SimuLord said:
True RTS is something like the battle scenes in Total War, where actual strategy is required. If you're given a troop mix of your own choosing, thrown into a battle where you can't zerg-rush reinforcements, and the strategy is not a pre-defined series of moves and/or builds, and in addition the action's in real-time (turn-based strategy meets this same requirement), then you've got a true RTS.
Note that a definition this narrow excludes a LOT of games (from Blizzard War/Starcraft games through Age of Empires and even into chess on a board), but the art of war is as it is in life, a matter of making victory with what you are given, nothing more.
Actually, I'm pretty sure that's real time tactical, a game were you have a specific number of troops and cannot obtain any more, and need to work with what you've got. They usually try to simulate real battlefield simulations. (units have their own morale, ammunition, energy etc...)
Though, Real Time Tactical is sometimes considered a sub-genre of real time strategy, its description probably can't define real-time strategy.
It might be a good argument to define good strategy games, but here I don't think it applies for real-time strategy games in general, unless you discriminate games that don't meet those standards from real-time strategy games.
To me, an average real-time strategy game is a military simulation were you can
typically construct buildings and train/create new units, gather resources and research technology. You must also be able to indirectly control multiple units, and it must not be restricted by turns. (hence the name 'Real Time' strategy)
Though to be less literal, I think a true RTS is a game were you must control your economy, place buildings and build different units strategically, command your units in an organized and strategic/tactical way, and be able to adapt to different situations to win. So, you can't do one thing the exact same way over and over again and expect to come out victorious every time. You should also need to use tactics to control your units during battles, rather than just throwing your units against the enemy, and then quickly scrolling back to your base to make more. (the last part is generally used more in games were units have special abilities, rather than just stats, like in War/Starcraft and Dawn of War 1/2)
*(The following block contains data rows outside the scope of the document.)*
{"compound": "cubic HgO4S", "space_group": "F-43m, no. 216", "method": "r2SCAN", "density [g cm⁻³]": 3.286, "mean nearest-neighbor separation [Å]": 1.588, "a [Å]": 8.432, "average distance from the Hg site to its 4 nearest neighbors [Å]": 2.181, "lab value": "HgO4S (rhombic, Pmn21): density = 6.47 g/cm³ (293 K)"}
{"compound": "tetragonal Ag4Ni3", "space_group": "I4/mmm, no. 139", "method": "PBEsol", "remark": "doubtful", "electronic DOS in a window of about ±0.2 eV centered on the Fermi energy [states/eV per atom]": 0.903, "largest local magnetic moment (spin contribution) [Bohr magnetons]": 0.494}
{"compound": "wurtzite AlP", "system": "-3.6% biaxial strain in the (11-20) plane", "method": "MACE-MPA-0+D3(BJ) (machine-learned potential)", "strain-induced change in total energy [meV atom⁻¹]": 25.94, "mean biaxial stress (tension positive) [GPa]": -5.457}
{"compound": "orthorhombic ordered GaP0.5As0.5", "space_group": "Cmm2, no. 35", "system": "-2% uniaxial strain along [100]", "method": "PBEsol", "hole effective mass mh* harmonically averaged over directions [m_0]": 0.148, "strain-induced change in total energy [meV atom⁻¹]": 3.616, "uniaxial tensile stress (negative in compression) [GPa]": -2.634}
{"compound": "willemite-II N4Si3", "system": "+1.5% uniaxial strain along [111]", "method": "GFN1-xTB (tight binding)", "remark": "doubtful", "hole effective mass mh* harmonically averaged over directions [m_0]": 2.392}
{"compound": "tetragonal ordered MgZr0.5Ti0.5O3", "space_group": "I4mm, no. 107", "method": "r2SCAN", "atomic volume [Å³/atom]": 13}
{"compound": "rhombohedral ordered Al0.5InGa0.5O3", "space_group": "R3, no. 146", "system": "-4.5% biaxial strain in the (0001) plane", "method": "r2SCAN", "calculated energy band gap [eV]": 3.1}
{"compound": "hexagonal diamond (C)", "method": "B3PW91", "calculated smallest direct gap [eV]": 6.868, "lab value": "C (diamond): smallest direct gap = 7.3 eV (E0' transition)"}
{"compound": "monoclinic Si4TaTi", "space_group": "P21/m, no. 11", "system": "+1% biaxial strain in the (001) plane, other dimensions held", "method": "LDA", "electronic DOS in a window of about ±0.4 eV centered on the Fermi energy [states/eV per atom]": 0.412, "strain-induced change in total energy [meV atom⁻¹]": 3.150, "mean biaxial stress (tension positive) [GPa]": 3.619}
{"compound": "monoclinic ordered SnS0.25Se1.75", "space_group": "Pm, no. 6", "system": "on the lattice of W4SSe7", "method": "PBE+D3(BJ)", "electronic DOS in a window of about ±0.4 eV centered on the Fermi energy [states/eV per atom]": 0.475}
{"compound": "TiCoAs", "space_group": "Pnma", "method": "PBE", "largest local magnetic moment (spin contribution) [Bohr magnetons]": 0.000}
{"compound": "triclinic Sb2Sn2Te5", "space_group": "P-1, no. 2", "method": "PET-MAD-S 1.6 (machine-learned potential)", "relative energy E_rel (reference: Cm ordering) [meV atom⁻¹]": 1.411}
{"compound": "rhombohedral Cl2GeLa2", "space_group": "R-3m, no. 166", "method": "r2SCAN+D3(BJ)", "density [g cm⁻³]": 4.575, "mean nearest-neighbor separation [Å]": 2.974, "a [Å]": 4.361, "c lattice constant [Å]": 27.86, "average distance from the Cl site to its 3 nearest neighbors [Å]": 2.956}
{"compound": "BiTaF8", "space_group": "Cmmm", "method": "PET-MAD-S 1.6+D3(BJ) (machine-learned potential)", "remark": "without LO-TO splitting", "highest Γ-point phonon frequency [cm^-1]": 698}
{"compound": "tetragonal ClOY", "space_group": "P4/nmm, no. 129", "method": "PBEsol", "static relative permittivity": 17}
{"compound": "orthorhombic Ba2O5SSn2", "space_group": "Pmmm, no. 47", "method": "PBE", "density [g cm⁻³]": 6.192, "mean nearest-neighbor separation [Å]": 2.284, "a [Å]": 4.181, "b [Å]": 4.744, "c lattice constant [Å]": 8.437, "average first-shell bond length around the Sn site [Å]": 2.073}
{"compound": "L12 Ag3Mg", "method": "TPSS", "remark": "doubtful", "electronic DOS in a window of about ±0.2 eV centered on the Fermi energy [states/eV per atom]": 0.281, "average electron speed at the Fermi level [10⁵ m/s]": 12.79}
{"compound": "monoclinic ordered Pt2Ge0.5Si0.5", "space_group": "C2/m, no. 12", "system": "at 6 GPa", "method": "r2SCAN", "electronic DOS in a window of about ±0.2 eV centered on the Fermi energy [states/eV per atom]": 0.230}
{"compound": "tetragonal Al4Sr", "space_group": "I4/mmm, no. 139", "system": "-3% uniaxial strain along [001]", "method": "revPBE+D3(BJ)", "electronic DOS in a window of about ±0.2 eV centered on the Fermi energy [states/eV per atom]": 0.244, "strain-induced change in total energy [meV atom⁻¹]": 7.441, "uniaxial tensile stress (negative in compression) [GPa]": -3.699}
{"compound": "rhombohedral Sb7Sn", "space_group": "R-3, no. 148", "method": "r2SCAN", "electronic DOS in a window of about ±0.2 eV centered on the Fermi energy [states/eV per atom]": 0.443}
{"compound": "tetragonal ordered Sr0.5Ca0.5AlO3", "space_group": "P4/mmm, no. 123", "system": "+1.5% uniaxial strain along [001], other dimensions held", "method": "LDA (VWN)", "calculated energy band gap [eV]": 0.0}
{"compound": "tetragonal Li2O6SnW", "space_group": "P4/m, no. 83", "system": "at 2.5 GPa", "method": "PBEsol", "remark": "doubtful", "hole effective mass mh* harmonically averaged over directions [m_0]": 1.698}
{"compound": "GeSiN2O", "space_group": "Cc", "system": "Cc order with 43% unlike pairs", "method": "PBEsol", "density [g cm⁻³]": 3.723, "mean nearest-neighbor separation [Å]": 1.709, "a [Å]": 11.47, "b [Å]": 9.167, "c lattice constant [Å]": 5.636, "angle between the a and c axes of the conventional cell [°]": 119.4}
{"compound": "orthorhombic Pb3Sn5", "space_group": "C222, no. 21", "method": "MS2", "calculated energy band gap [eV]": 0.0}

Again, Simulord's definition might work for the definition on a 'true' RTS, but not the RTS genre in general. (But I don't think this thread is about RTS's in general anyway) But I don't agree that pretty much all RTS's besides those in the Real Time Tactical sub-genre should be considered not 'true' RTS's.
As one last thing, RTS's that include base building/recource gathering/unit production (like Simulord's examples) are usually on a much greater scale. This fact kind of separates the two genres, as tactics are short term plans and strategies are long term ones. In real-time strategy, instead of just focusing on a single battle in every scenario, it might focus on an entire war, an entire phase of a war in one area. This generally means that time is sped up, maybe to a year or month per second. It might also mean that it covers a much greater distance, maybe up to an entire country or continent. So they are not any less realistic or in close relation to the art of war, they just speed things up a lot and show you many more battles, probably at the cost of the detail of those battles. And the increased scale in distance mean that your base could be considered maybe thousands or hundreds of miles away from another person's base, so you would build training barracks's and research buildings there. This isn't true with all base-building RTS's though, like Command and Conquer for example. CnC has a scale that's pretty much even to that of the real world's scale, so in that game none of the above applies.
no offense or hatred to you Simulord, and I'm not proclaiming myself right either, just stating my opinion.